NASHVILLE, TN — The summer film season historically is about profits, featuring big ticket items designed to lure audiences uninterested in complexity or political themes who just want to be entertained. But that audience does have its standards, and thus far it seems the summer film season isn’t generating either the buzz or grosses the studios expected. The season, which began the first Friday in May and continues through Labor Day, isn’t a total disaster. However it’s far from the prolific success some expected either.

Through this past weekend, the summer box office was doing rather well. It had increased 11 percent over last year according to information from Comscore. But then came the debut of “Men In Black: International,” a new twist on the Will Smith/Tommy Lee Jones saga with two new lead characters and a shift in focus to a global hunt for aliens.

That twist didn’t prove alluring. It only drew $28.5 million. As a result, the total box office is now only up by less than one percent. The current box office total stands at $1.59 billion. “Avengers:Endgame” has grabbed a fat $350 million of that total.

Analyst Michael Pachter of Wedbush altered his second quarter and full-year 2019 estimates for the film industry.

“We now expect the quarter to end up 0.8% to $3.7 billion, compared with our initial estimate for up 9%,” Pachter wrote in a note to investors Monday. He also expects the box office’s full-year tally to be down about 1% from from 2018′s $11.89 billion domestic haul. Previously, he expected the total haul to rise in the low single digits from last year.

Critics hammering summer films also isn’t helping the situation. Warner Bros.′ “Godzilla: King of Monsters,” Fox’s “Dark Phoenix” and Sony’s “Men in Black: International” all received Rotten Tomatoes scores of 40% or lower ahead of their release, marking them as “rotten” to audiences. The previous films in each franchise received Rotten Tomatoes critics ratings of 75%, 47% and 68%, respectively, indicating part of the problem is these movies were coming to theaters with already low expectations from audiences.

But bottom line is you can’t generalize and say because a film is part of a franchise or a sequel it’s automatically doomed to failure. “John Wick: Chapter 3,” on a relatively low budget and a lesser known franchise film from Summit Entertainment, Lionsgate and Thunder Road Pictures, hauled in $56.8 million during its debut last month.
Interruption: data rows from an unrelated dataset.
Estimated by a model fitted to DFT

| Formula | Functional | Remark | Result |
|---|---|---|---|
| P63/mmc Ta2GaC(0001) on P6/mmm NdGa2(10-11) | estimated r²SCAN+rVV10 | - | work per unit area to separate the interface into two free surfaces 3.45 J m-2 |
| hexagonal Ru(0001)/rhombohedral La₄Ti₃O₁₂(011̄2) | estimated r²SCAN+rVV10 | this method failed a lab check: work of separation | work per unit area to separate the interface into two free surfaces 1.27 J m-2 |
| trigonal GeO₂(011̄1)/orthorhombic Cu₂ZnSiS₄(010) | estimated r²SCAN+rVV10 | - | work per unit area to separate the interface into two free surfaces 0.77 J m-2 |
| face-centered cubic Pd(100)/cubic Mo₃Ge(100) | estimated r²SCAN+rVV10 | - | work per unit area to separate the interface into two free surfaces 4.67 J m-2 |
| TiAl(101)/BaF₂(111) (fluorite structure) stack | estimated r²SCAN+rVV10 | this method failed a lab check: a work of adhesion's change between two substrates | reversible work per unit area to separate the interface into two free surfaces 0.65 J m-2 |
| P63/mmc VP(10-10) on Pm-3m LaPd3(110) | estimated r²SCAN+rVV10 | - | work per unit area to separate the interface into two free surfaces 2.78 J m-2 |
| hexagonal Co(101̄1)/cubic CeO₂(111) | estimated r²SCAN+rVV10 | this method failed a lab check: work of separation | work per unit area to separate the interface into two free surfaces 1.89 J m-2 |
| Pm-3m TmTl(110) on F-43m GaP(110) | estimated r²SCAN+rVV10 | this method failed a lab check: work of separation | work per unit area to separate the interface into two free surfaces 1.9 J m-2 |
| I4/mmm VNi3(001) on I41/a ZrGeO4(001) | estimated r²SCAN+rVV10 | this method failed a lab check: work of separation | work per unit area to separate the interface into two free surfaces 2.78 J m-2 |
| rhombohedral Ni₃Se₂(112̄0)/tetragonal Cu₂HgSiTe₄(110) | estimated r²SCAN+rVV10 | this method failed a lab check: work of separation | work per unit area to separate the interface into two free surfaces 1.27 J m-2 |
| face-centered cubic Al(100)/hexagonal Nb₃S₄(101̄0) | estimated r²SCAN+rVV10 | - | work per unit area to separate the interface into two free surfaces 1.69 J m-2 |
| body-centered cubic Na(110)/tetragonal BaCu₂O₂(100) | estimated r²SCAN+rVV10 | this method failed a lab check: work of separation | work per unit area to separate the interface into two free surfaces 0.71 J m-2 |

It also earned a 90% “Fresh” rating from critics on Rotten Tomatoes.“Captain Marvel,” “Avengers: Endgame,” and “How to Train Your Dragon: Hidden World,” all franchise films, also did very well at the box office.

So the trick is  maximizing audience familiarity AND getting good early reviews.Sadly, the latest “Shaft” has failed on both scores. It was predicted to make about $18.5 million, but made just $3.8 million, and got awful reviews as well. This “Shaft” doesn’t seem to be bad in any sense but the conventional one.